» **Problem to solve**
Each line of the data below should be repeated exactly.

» **Data to use**

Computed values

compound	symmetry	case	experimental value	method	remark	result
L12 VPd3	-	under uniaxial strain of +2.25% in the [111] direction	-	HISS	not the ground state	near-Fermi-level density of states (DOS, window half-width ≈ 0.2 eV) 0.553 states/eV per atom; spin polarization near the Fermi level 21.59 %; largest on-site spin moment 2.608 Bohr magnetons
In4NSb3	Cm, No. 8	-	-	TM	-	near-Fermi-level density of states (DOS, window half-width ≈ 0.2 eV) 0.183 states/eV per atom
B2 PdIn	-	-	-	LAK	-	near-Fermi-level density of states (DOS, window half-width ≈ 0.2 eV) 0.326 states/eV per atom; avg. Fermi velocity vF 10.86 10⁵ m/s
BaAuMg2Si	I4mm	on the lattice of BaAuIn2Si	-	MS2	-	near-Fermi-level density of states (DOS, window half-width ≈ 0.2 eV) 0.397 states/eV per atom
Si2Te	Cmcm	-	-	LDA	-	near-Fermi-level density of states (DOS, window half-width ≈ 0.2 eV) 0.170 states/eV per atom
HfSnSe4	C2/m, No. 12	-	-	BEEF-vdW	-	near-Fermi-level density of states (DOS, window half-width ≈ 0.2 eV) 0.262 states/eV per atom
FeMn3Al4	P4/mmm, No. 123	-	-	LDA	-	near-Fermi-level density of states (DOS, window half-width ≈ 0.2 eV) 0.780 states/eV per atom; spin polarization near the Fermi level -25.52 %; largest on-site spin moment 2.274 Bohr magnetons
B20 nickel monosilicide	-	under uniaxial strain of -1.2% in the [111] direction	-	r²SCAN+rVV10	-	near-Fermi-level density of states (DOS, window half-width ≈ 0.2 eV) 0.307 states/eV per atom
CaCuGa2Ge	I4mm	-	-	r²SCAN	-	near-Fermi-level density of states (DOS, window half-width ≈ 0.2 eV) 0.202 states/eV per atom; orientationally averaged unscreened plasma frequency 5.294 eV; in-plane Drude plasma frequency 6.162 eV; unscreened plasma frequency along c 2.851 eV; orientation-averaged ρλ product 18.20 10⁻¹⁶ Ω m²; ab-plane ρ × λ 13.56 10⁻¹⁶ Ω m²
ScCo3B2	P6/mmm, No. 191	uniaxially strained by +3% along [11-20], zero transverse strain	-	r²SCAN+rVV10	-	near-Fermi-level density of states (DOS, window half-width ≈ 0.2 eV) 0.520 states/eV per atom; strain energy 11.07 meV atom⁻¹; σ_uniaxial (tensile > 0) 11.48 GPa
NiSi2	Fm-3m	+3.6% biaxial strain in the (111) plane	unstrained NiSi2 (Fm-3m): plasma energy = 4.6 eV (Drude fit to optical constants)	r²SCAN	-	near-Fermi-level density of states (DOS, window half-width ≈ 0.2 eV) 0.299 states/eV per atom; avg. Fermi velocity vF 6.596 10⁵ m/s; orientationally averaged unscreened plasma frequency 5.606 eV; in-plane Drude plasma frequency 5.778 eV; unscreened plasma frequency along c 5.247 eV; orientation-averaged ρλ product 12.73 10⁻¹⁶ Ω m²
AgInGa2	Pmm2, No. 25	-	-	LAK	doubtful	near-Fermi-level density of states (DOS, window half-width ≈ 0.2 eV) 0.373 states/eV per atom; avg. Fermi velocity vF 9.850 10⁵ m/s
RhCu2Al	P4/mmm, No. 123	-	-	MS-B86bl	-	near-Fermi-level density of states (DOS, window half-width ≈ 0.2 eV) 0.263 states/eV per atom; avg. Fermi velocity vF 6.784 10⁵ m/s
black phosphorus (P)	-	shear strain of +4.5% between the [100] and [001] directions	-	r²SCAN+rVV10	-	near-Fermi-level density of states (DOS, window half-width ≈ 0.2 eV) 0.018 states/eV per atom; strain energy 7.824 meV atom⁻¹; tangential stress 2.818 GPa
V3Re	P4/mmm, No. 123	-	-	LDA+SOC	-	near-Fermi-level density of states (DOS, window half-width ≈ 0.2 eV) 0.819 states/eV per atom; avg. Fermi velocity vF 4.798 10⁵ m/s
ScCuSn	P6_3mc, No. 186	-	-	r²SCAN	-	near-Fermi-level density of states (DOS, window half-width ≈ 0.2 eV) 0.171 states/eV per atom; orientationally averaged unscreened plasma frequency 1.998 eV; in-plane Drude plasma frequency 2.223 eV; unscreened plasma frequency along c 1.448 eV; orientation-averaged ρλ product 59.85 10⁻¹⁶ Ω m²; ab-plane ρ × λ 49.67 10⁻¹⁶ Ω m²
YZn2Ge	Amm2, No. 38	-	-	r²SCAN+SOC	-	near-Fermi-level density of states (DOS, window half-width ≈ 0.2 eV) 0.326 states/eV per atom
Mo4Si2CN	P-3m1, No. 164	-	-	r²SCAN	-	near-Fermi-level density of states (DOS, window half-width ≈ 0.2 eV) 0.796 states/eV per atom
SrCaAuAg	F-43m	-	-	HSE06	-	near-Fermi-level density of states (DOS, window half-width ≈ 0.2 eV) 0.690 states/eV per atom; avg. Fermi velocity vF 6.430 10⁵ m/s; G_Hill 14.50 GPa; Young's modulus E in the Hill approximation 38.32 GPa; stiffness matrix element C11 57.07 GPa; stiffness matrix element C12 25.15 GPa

» **Solution to this exercise**
Computed values

compound	symmetry	case	experimental value	method	remark	result
L12 VPd3	-	under uniaxial strain of +2.25% in the [111] direction	-	HISS	not the ground state	near-Fermi-level density of states (DOS, window half-width ≈ 0.2 eV) 0.553 states/eV per atom; spin polarization near the Fermi level 21.59 %; largest on-site spin moment 2.608 Bohr magnetons
In4NSb3	Cm, No. 8	-	-	TM	-	near-Fermi-level density of states (DOS, window half-width ≈ 0.2 eV) 0.183 states/eV per atom
B2 PdIn	-	-	-	LAK	-	near-Fermi-level density of states (DOS, window half-width ≈ 0.2 eV) 0.326 states/eV per atom; avg. Fermi velocity vF 10.86 10⁵ m/s
BaAuMg2Si	I4mm	on the lattice of BaAuIn2Si	-	MS2	-	near-Fermi-level density of states (DOS, window half-width ≈ 0.2 eV) 0.397 states/eV per atom
Si2Te	Cmcm	-	-	LDA	-	near-Fermi-level density of states (DOS, window half-width ≈ 0.2 eV) 0.170 states/eV per atom
HfSnSe4	C2/m, No. 12	-	-	BEEF-vdW	-	near-Fermi-level density of states (DOS, window half-width ≈ 0.2 eV) 0.262 states/eV per atom
FeMn3Al4	P4/mmm, No. 123	-	-	LDA	-	near-Fermi-level density of states (DOS, window half-width ≈ 0.2 eV) 0.780 states/eV per atom; spin polarization near the Fermi level -25.52 %; largest on-site spin moment 2.274 Bohr magnetons
B20 nickel monosilicide	-	under uniaxial strain of -1.2% in the [111] direction	-	r²SCAN+rVV10	-	near-Fermi-level density of states (DOS, window half-width ≈ 0.2 eV) 0.307 states/eV per atom
CaCuGa2Ge	I4mm	-	-	r²SCAN	-	near-Fermi-level density of states (DOS, window half-width ≈ 0.2 eV) 0.202 states/eV per atom; orientationally averaged unscreened plasma frequency 5.294 eV; in-plane Drude plasma frequency 6.162 eV; unscreened plasma frequency along c 2.851 eV; orientation-averaged ρλ product 18.20 10⁻¹⁶ Ω m²; ab-plane ρ × λ 13.56 10⁻¹⁶ Ω m²
ScCo3B2	P6/mmm, No. 191	uniaxially strained by +3% along [11-20], zero transverse strain	-	r²SCAN+rVV10	-	near-Fermi-level density of states (DOS, window half-width ≈ 0.2 eV) 0.520 states/eV per atom; strain energy 11.07 meV atom⁻¹; σ_uniaxial (tensile > 0) 11.48 GPa
NiSi2	Fm-3m	+3.6% biaxial strain in the (111) plane	unstrained NiSi2 (Fm-3m): plasma energy = 4.6 eV (Drude fit to optical constants)	r²SCAN	-	near-Fermi-level density of states (DOS, window half-width ≈ 0.2 eV) 0.299 states/eV per atom; avg. Fermi velocity vF 6.596 10⁵ m/s; orientationally averaged unscreened plasma frequency 5.606 eV; in-plane Drude plasma frequency 5.778 eV; unscreened plasma frequency along c 5.247 eV; orientation-averaged ρλ product 12.73 10⁻¹⁶ Ω m²
AgInGa2	Pmm2, No. 25	-	-	LAK	doubtful	near-Fermi-level density of states (DOS, window half-width ≈ 0.2 eV) 0.373 states/eV per atom; avg. Fermi velocity vF 9.850 10⁵ m/s
RhCu2Al	P4/mmm, No. 123	-	-	MS-B86bl	-	near-Fermi-level density of states (DOS, window half-width ≈ 0.2 eV) 0.263 states/eV per atom; avg. Fermi velocity vF 6.784 10⁵ m/s
black phosphorus (P)	-	shear strain of +4.5% between the [100] and [001] directions	-	r²SCAN+rVV10	-	near-Fermi-level density of states (DOS, window half-width ≈ 0.2 eV) 0.018 states/eV per atom; strain energy 7.824 meV atom⁻¹; tangential stress 2.818 GPa
V3Re	P4/mmm, No. 123	-	-	LDA+SOC	-	near-Fermi-level density of states (DOS, window half-width ≈ 0.2 eV) 0.819 states/eV per atom; avg. Fermi velocity vF 4.798 10⁵ m/s
ScCuSn	P6_3mc, No. 186	-	-	r²SCAN	-	near-Fermi-level density of states (DOS, window half-width ≈ 0.2 eV) 0.171 states/eV per atom; orientationally averaged unscreened plasma frequency 1.998 eV; in-plane Drude plasma frequency 2.223 eV; unscreened plasma frequency along c 1.448 eV; orientation-averaged ρλ product 59.85 10⁻¹⁶ Ω m²; ab-plane ρ × λ 49.67 10⁻¹⁶ Ω m²
YZn2Ge	Amm2, No. 38	-	-	r²SCAN+SOC	-	near-Fermi-level density of states (DOS, window half-width ≈ 0.2 eV) 0.326 states/eV per atom
Mo4Si2CN	P-3m1, No. 164	-	-	r²SCAN	-	near-Fermi-level density of states (DOS, window half-width ≈ 0.2 eV) 0.796 states/eV per atom
SrCaAuAg	F-43m	-	-	HSE06	-	near-Fermi-level density of states (DOS, window half-width ≈ 0.2 eV) 0.690 states/eV per atom; avg. Fermi velocity vF 6.430 10⁵ m/s; G_Hill 14.50 GPa; Young's modulus E in the Hill approximation 38.32 GPa; stiffness matrix element C11 57.07 GPa; stiffness matrix element C12 25.15 GPa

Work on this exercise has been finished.